New diverging diamond interchange coming to Regina Bypass project
Interchange should make Highway 1/Pilot Butte intersection safer
The Regina Bypass project will be using a new traffic flow measure to help merging vehicles.
The bypass will use a diverging diamond interchange to take traffic from one side of the road to the other. The system allows drivers to make left-hand turns unimpeded, essentially by having drivers merge left instead of cutting across oncoming traffic.
"It actually is very intuitive," said Ministry of Highways spokesperson Doug Wakabayashi.
The Regina Bypass introduced the first roundabouts to Saskatchewan highways earlier this summer when a section of the bypass near Balgonie opened with the circular intersections on Highway 46.
Diverging diamond interchanges are similar to diamond interchanges, such as the one at the intersection of Ring Road and Arcola Avenue in Regina or Circle Drive and Clarence Avenue in Saskatoon.
The new interchange will hopefully reduce accidents at the intersection of Highway 1 and the Pilot Butte access road — an area that has had a high number of fatal collisions in the past.
"Intersections are the single most dangerous point on a highway," Wakabayashi said.
He said the standard diamond interchange has about 26 conflict points — areas in an intersection with the potential for a collision.
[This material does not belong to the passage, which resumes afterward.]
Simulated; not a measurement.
{"formula": "MnSb2O6Te", "space_group": "C2/c", "property": "relaxed structure and formation energy", "method": {"name": "r²SCAN+U (U = 1.7 eV on Mn)", "program": "our DFT code", "known_error": "On oxides and halides with a U in our tests, it missed measured formation enthalpies by 0.03 eV per atom and volumes by 1% on average. Its competing phases and elements may have used one too. Put on one zero, their energies agreed within 0.13 meV per atom in nine of ten, but about one magnetic run in fifty ended in another state."}, "notes": ["The values with spin–orbit coupling rest on a further run, with no atom moved and the spins started along c. All the others leave it out. In our tests on six compounds, our DFT code and VASP differed by 0.01 eV per atom on average in the coupling's effect on the formation energy.", "The hull is built from a list of measured and predicted phases of these elements, in the same method. Most of those were relaxed by a learned potential and then loosely by DFT, which in a few left the potential's cell as it was.", "The energies of the metals with a U, and of O₂, F₂ and Cl₂, each have a shift that is fitted to measured formation enthalpies.", "A label such as O1 counts that element's sites, in the structure's order.", "Our list of phases has no other structure of this formula, so none was compared.", "Its gap is called direct or indirect in the zone of the magnetic cell, which is twice as large as the crystal's primitive cell and folds its bands.", "In our tests on oxides, the gap in r²SCAN with a U missed measured ones by 0.5 eV on average, and was about as often too wide as too narrow.", "r²SCAN+U can choose the wrong magnetic order, or give one to a crystal that really has none."], "caution": "Some of these results are doubtful; see the notes after them.", "structure": {"cell": {"a": 9.243, "b": 5.922, "c": 11.147, "beta": 101.34}, "sites": [["Mn", "4c", 0.25, 0.25, 0], ["Sb", "8f", 0.12, 0.2226, 0.5814], ["O", "8f", 0.0576, 0.1506, 0.0741], ["O", "8f", 0.1555, 0.0098, 0.8052], ["O", "8f", 0.1937, 0.4263, 0.4448], ["Te", "4e", 0, 0.1949, 0.25]], "relaxed_in": "r²SCAN+U (U = 1.7 eV on Mn)", "before_relaxation": {"source": "a calculated one from the Open Quantum Materials Database", "space_group": "C2/c", "cell": {"a": 9.773, "b": 5.546, "c": 10.336, "beta": 103.84}, "sites": [["Mn", "4c", 0.25, 0.25, 0], ["Sb", "8f", 0.1257, 0.209, 0.6174], ["O", "8f", 0.0669, 0.1584, 0.0762], ["O", "8f", 0.1405, 0.0371, 0.8084], ["O", "8f", 0.1911, 0.4244, 0.4035], ["Te", "4e", 0, 0.2397, 0.25]]}}, "values": {"formation_energy_eV_per_atom": -1.418, "energy_above_hull_meV_per_atom": 194, "band_gap_eV": 2.39, "gap_is_direct": false, "least_direct_gap_eV": 2.41, "density_g_per_cm3": 5.8, "volume_Å3_per_atom": 14.96, "magnetic_order": "antiferromagnetic", "kind_of_order_is_decided_in_this_method": true, "net_moment_μB_per_formula_unit": 0.0, "formation_energy_with_spin_orbit_eV_per_atom": -1.405, "band_gap_with_spin_orbit_eV": 2.37, "dimensions_of_bonding": 3, "is_polar": false, "nearest_neighbours_Å": {"O–Te": 1.89, "Sb–O": 2.01, "Mn–O": 2.05}, "neighbours": {"Mn": "6 O (2 at 2.05, 2 at 2.18 and 2 at 2.60 Å) [MnO₆ octahedron, uneven bonds, angles 76 to 104°]", "Sb": "6 O (4 at 2.01 to 2.28 and 2 at 2.76 to 2.79 Å) [1 more O at 3.31 Å]", "O1": "1 Te at 2.15 Å, 2 Sb at 2.18 and 2.28 Å and 1 Mn at 2.18 Å", "O2": "1 Te at 1.89 Å, 1 Mn at 2.60 Å and 2 Sb at 2.76 and 2.79 Å", "O3": "2 Sb at 2.01 and 2.16 Å and 1 Mn at 2.05 Å", "Te": "4 O (2 at 1.89 and 2 at 2.15 Å, the nearest two 100° apart)"}, "shortest_distances_of_other_pairs_Å": {"Mn–Sb": 3.24, "Sb–Sb": 3.3}, "lowest_mixture_of_other_formulas": [{"formula": "MnSb2O6", "space_group": "P321", "share_of_atoms": 0.9, "formation_energy_eV_per_atom": -1.791, "structure_is_from": "the Materials Project"}, {"formula": "Te", "share_of_atoms": 0.1}], "energy_above_that_mixture_meV_per_atom": 194}, "notes_on_the_results": {"notes": ["DFT reaches this structure both by itself and after a learned potential has taken the relaxation's first steps. No distortion of lower symmetry was looked for, except any that an order of spins or orbitals brings, so the crystal may be unstable against one.", "The crystal's relaxation moved far from the starting structure.", "Through its 6 O, Mn shares edges with 4 Sb, and corners with 4 Sb and 4 Te. Through its 6 O, Sb shares edges with 2 Mn, 2 Sb and 1 Te, and corners with 2 Mn, 2 Sb (Sb–O–Sb 129°) and 2 Te. Through its 4 O, Te shares edges with 2 Sb, and corners with 4 Mn and 4 Sb.", "The formation energy is relative to Mn's fitted energy, rhombohedral Sb, O₂'s fitted energy and trigonal Te.", "Occupations of the d shells' natural orbitals, out of 1 for each spin, with U = 1.7 eV on Mn: Mn, majority 1.00 × 3, 0.99, 0.97 and minority 0.12, 0.06, 0.03 × 2, 0.02."]}, "run_times": {"relaxation_and_ground_state": ["The learned potential PET-OMat, first guess at the structure, which DFT may not use (20 atoms): 12 s on 4 vCPUs (AMD EPYC).", "Our DFT code, r²SCAN+U single point, 4 runs (20 atoms, spin-polarised): from 16 s (32 k-points, light settings) to 23 s (42 k-points, light settings) on 4 vCPUs (AMD EPYC), summing to 78 s.", "Our DFT code, r²SCAN+U single point, 17 runs (spin-polarised): from 8 s (20 atoms, 32 k-points, light settings) to 47 s (40 atoms, 54 k-points, light settings) on 16 vCPUs (AMD EPYC), summing to 5.5 min.", "Our DFT code, r²SCAN+U relaxation, 3 runs (20 atoms, spin-polarised): from 8 s (24 k-points, 2 steps) to 26 s (32 k-points, 8 steps) on 16 vCPUs (AMD EPYC), summing to 57 s.", "Our DFT code, r²SCAN+U single point with band energies, 3 runs (40 atoms, spin-polarised): from 17 s (12 k-points, bands at 12 k-points) to 67 s (72 k-points, bands at 42 k-points) on 16 vCPUs (AMD EPYC), summing to 2.4 min.", "Our DFT code, r²SCAN+U+SOC single point with band energies (40 atoms, 12 k-points, bands at 12 k-points): 8.2 min on 16 vCPUs (AMD EPYC).", "Together these used 4.7 vCPU-hours."]}}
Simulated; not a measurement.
{"formula": "MgRh2ZnGa2", "space_group": "P-3m1", "property": "plasma frequency and Fermi velocity", "method": {"name": "r²SCAN", "program": "The DFT code and BoltzTraP2 26.3.1", "known_error": "In our tests on 28 metals, its plasma frequencies missed the measured ones by 13% in the median and were mostly too high, most of all in the magnets Fe and FeSn, at 1.7 and 2.6 times the measured."}, "notes": ["BoltzTraP2 interpolated the bands from 238 irreducible k-points. The sums over the Fermi surface are at 300 K, without spin–orbit coupling. The plasma frequency is Drude's, unscreened. All electrons are taken to have one mean free path λ, which isn't calculated. Correlations that make electrons heavier are left out."], "structure": {"cell": {"a": 4.317, "c": 5.339}, "sites": [["Mg", "1a", 0, 0, 0], ["Rh", "2d", "1/3", "2/3", 0.3023], ["Zn", "1b", 0, 0, 0.5], ["Ga", "2d", "1/3", "2/3", 0.7895]], "relaxed_in": "r²SCAN", "starting_structure": "a calculated one from the Alexandria database"}, "values": {"plasma_frequency_eV": 6.32, "rms_fermi_velocity_1e5_m_per_s": 8.11, "resistivity_times_mean_free_path_1e-16_ohm_m2": 10.1, "lowest_plasma_frequency_eV": 5.78, "highest_plasma_frequency_eV": 6.58, "resistivity_times_mean_free_path_along_best_axis_1e-16_ohm_m2": 9.53, "resistivity_times_mean_free_path_along_worst_axis_1e-16_ohm_m2": 11.6}, "ground_state": {"method": "r²SCAN", "program": "dft", "energy_above_hull_meV_per_atom": 101, "magnetic_order": "none"}, "notes_on_the_results": {"notes": ["The plasma frequency is 6.58 eV in the ab plane and 5.78 along c, with a root mean square of 6.32. On their own k-mesh, these sums have 0.33 states per eV and atom at the Fermi level.", "The resistivity times λ is 9.53 × 10⁻¹⁶ Ω m² in the ab plane and 11.6 along c, with a harmonic mean of 10.1."]}, "run_times": {"this_property": ["r²SCAN single point with band energies, 3 runs (6 atoms, 486 k-points): from 6 s (bands at 101 k-points) to 9 s (bands at 320 k-points) on 4 vCPUs (AMD EPYC), summing to 23 s.", "BoltzTraP2, band interpolation and Boltzmann transport, 2 runs (6 atoms, 4 bands): 11 s (101 irreducible k-points) and 11 s (238 irreducible k-points) on 4 vCPUs (Intel Xeon).", "Together these used 3.0 vCPU-minutes."]}}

Diverging diamond interchanges reduce the number of conflict points to 14, Wakabayashi said.
There are about 100 of the interchanges in the United States, including states like Wyoming and Colorado which experience similar weather conditions to Saskatchewan.
Typically, traffic engineers like to see several years worth of data before any conclusions are made but early data indicates the interchanges have had a positive effect, Wakabayashi said.
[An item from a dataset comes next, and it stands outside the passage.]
0.2226, 0.6893], ["Ga", 0.3298, 0.1677, 0.6912], ["O", 0.4224, 0.9792, 0.7949], ["O", 0.6378, 0.3089, 0.9594], ["O", 0.6924, 0.5073, 0.703], ["O", 0.6182, 0.9942, 0.8319], ["Be", 0.0592, 0.2017, 0.7989], ["O", 0.4374, 0.7624, 0.7072], ["O", 0.4778, 0.4352, 0.9591], ["O", 0.2449, 0.3042, 0.9114], ["Be", 0.5167, 0.5006, 0.8506], ["O", 0.2184, 0.7692, 0.7339], ["Ga", 0.4829, 0.8461, 0.6677], ["O", 0.35, 0.9163, 0.6843], ["Ga", 0.6794, 0.1264, 0.8699], ["O", 0.1392, 0.3579, 0.6426], ["O", 0.8886, 0.9248, 0.6899], ["O", 0.1334, 0.3471, 0.8689], ["Ga", 0.2946, 0.311, 0.9484], ["O", 0.8659, 0.5434, 0.7544], ["Be", 0.5392, 0.3453, 0.9413], ["Ga", 0.5351, 0.1686, 0.7268], ["O", 0.7103, 0.3465, 0.6467], ["O", 0.1237, 0.8042, 0.647], ["Ga", 0.9706, 0.1924, 0.9446], ["Be", 0.5141, 0.7518, 0.941], ["Be", 0.2926, 0.3991, 0.8133], ["O", 0.614, 0.5641, 0.7644], ["O", 0.1233, 0.8078, 0.8778], ["Be", 0.6005, 0.85, 0.7146], ["O", 0.5204, 0.4797, 0.6505], ["Be", 0.777, 0.3948, 0.7727], ["Be", 0.3472, 0.592, 0.7146], ["O", 0.2872, 0.0607, 0.8283], ["O", 0.0386, 0.3721, 0.9235], ["Be", 0.5019, 0.6709, 0.8821], ["Be", 0.3927, 0.0416, 0.8466], ["Be", 0.4516, 0.8939, 0.8204], ["O", 0.2095, 0.0149, 0.7734], ["Ga", 0.789, 0.6145, 0.7813], ["Ga", 0.6702, 0.3492, 0.8358], ["O", 0.3396, 0.6792, 0.6469], ["O", 0.8578, 0.689, 0.9584], ["Be", 0.2309, 0.7805, 0.862], ["Be", 0.3053, 0.1929, 0.9021], ["Be", 0.8489, 0.8584, 0.7195], ["Be", 0.9185, 0.2574, 0.7071], ["O", 0.6994, 0.2897, 0.7445], ["O", 0.9572, 0.0047, 0.9608], ["Be", 0.0878, 0.2998, 0.9015], ["Be", 0.7884, 0.2138, 0.7579], ["O", 0.9798, 0.1414, 0.9081], ["Be", 0.2287, 0.9268, 0.6662], ["Be", 0.1778, 0.4974, 0.8554], ["Ga", 0.0853, 0.803, 0.7181], ["Be", 0.1738, 0.3215, 0.7004], ["O", 0.2945, 0.1473, 0.9621], ["O", 0.0722, 0.0248, 0.8638], ["O", 0.2309, 0.4958, 0.8241], ["O", 0.1866, 0.2406, 0.823], ["O", 0.1518, 0.9763, 0.6908], ["Be", 0.0294, 0.2198, 0.7518], ["Ga", 0.1722, 0.5241, 0.6613], ["Be", 0.1195, 0.9402, 0.8858], ["O", 0.6574, 0.8025, 0.9593], ["Be", 0.2389, 0.4167, 0.758], ["O", 0.5133, 0.1902, 0.6877], ["Be", 0.6552, 0.9011, 0.851], ["O", 0.5247, 0.0064, 0.6446], ["Ga", 0.7896, 0.9909, 0.6687], ["O", 0.782, 0.2742, 0.8423], ["O", 0.9774, 0.5241, 0.9616], ["Be", 0.0695, 0.2405, 0.8433], ["O", 0.4132, 0.7402, 0.8083], ["O", 0.3413, 0.3714, 0.778], ["O", 0.7041, 0.4334, 0.7995], ["O", 0.6914, 0.788, 0.7263], ["O", 0.3805, 0.1978, 0.7312], ["O", 0.9613, 0.8428, 0.7373], ["O", 0.4728, 0.2804, 0.9122], ["O", 0.51, 0.7388, 0.9098], ["O", 0.0327, 0.0984, 0.7721], ["Be", 0.4557, 0.0646, 0.6657], ["Be", 0.0197, 0.2187, 0.6564], ["Be", 0.2146, 0.6503, 0.7546], ["O", 0.527, 0.1721, 0.859], ["O", 0.2083, 0.4862, 0.6966], ["O", 0.8109, 0.1685, 0.9629], ["O", 0.3763, 0.7302, 0.9597], ["Ga", 0.9121, 0.991, 0.8845], ["O", 0.9828, 0.6467, 0.6953], ["Be", 0.4817, 0.671, 0.8253], ["O", 0.8699, 0.3354, 0.7845], ["O", 0.5022, 0.0041, 0.9602], ["O", 0.4558, 0.5376, 0.7046], ["Be", 0.4169, 0.4446, 0.6776], ["O", 0.016, 0.5274, 0.647], ["O", 0.6548, 0.9754, 0.6936], ["Be", 0.2386, 0.0108, 0.9429], ["O", 0.8465, 0.182, 0.6478], ["O", 0.287, 0.2992, 0.6811], ["Be", 0.0046, 0.4808, 0.9308], ["Ga", 0.6111, 0.5942, 0.7255], ["O", 0.8936, 0.7809, 0.7974], ["O", 0.9435, 0.1685, 0.8222], ["Ga", 0.8286, 0.8339, 0.9422], ["Be", 0.9326, 0.6168, 0.9433], ["O", 0.8537, 0.3444, 0.694], ["O", 0.4814, 0.9896, 0.7381], ["O", 0.6513, 0.8437, 0.6469], ["O", 0.8437, 0.6426, 0.6473], ["O", 0.5759, 0.7434, 0.8516], ["Be", 0.368, 0.8637, 0.7176], ["O", 0.1364, 0.5957, 0.7841]]}, "definitions": "The barrier for holes is the channel's valence edge less the insulator's, and that for electrons is the insulator's conduction edge less the channel's. By our own rule, the glass's valence edge passes over one filled level for every 20 anions, which in oxides usually puts it 0.2 to 0.7 eV under the highest, and with nitrogen can put it further. Its conduction edge passes over up to as many empty levels that are spread over fewer than ten atoms.", "run_times": ["r²SCAN and HSE06 on the channel's crystal (4 atoms): 11 s on 16 vCPUs (Intel Xeon).", "melt, quench and vibrations of the glass with PET-MAD, 6 runs (142 atoms): 1,276 to 2,958 s each on 4 vCPUs (AMD EPYC, Intel Xeon).", "r²SCAN relaxation of the glass in the DFT code, 6 runs (142 atoms): 144 to 453 s each on 16 vCPUs (AMD EPYC).", "levels of the glass in the DFT code, once with HSE06 and twice with dielectric-dependent PBE0, 6 runs (142 atoms): 230 to 778 s each on 16 vCPUs (AMD EPYC, Intel Xeon).", "melt and quench of the insulator on the channel with PET-MAD, 10 runs (321 atoms): 664 to 4,198 s each on 16 vCPUs (AMD EPYC, Intel Xeon).", "r²SCAN relaxation of the stack in the DFT code, 10 runs (411 atoms): 294 to 459 s each on 16 vCPUs (AMD EPYC, Intel Xeon)."]}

"In the early years of the operation of these interchanges, some states are reporting very dramatic decreases in collisions."
The first Canadian diverging diamond interchange was opened in Calgary this week.
Bypass progress
The Pilot Butte interchange is expected to open by the end of the next construction season in 2018.
Two overpass sections of the bypass have partially opened so far, near White City and Balgonie.
The Balgonie overpass will be fully functional by Labour Day when the remaining ramps are expected to be finished and the remaining White City ramps will be finished by the third week of September, a spokesperson for the ministry of highways said.
The newly-paved Highway 1 east will become a four-lane highway once again by the end of September as well.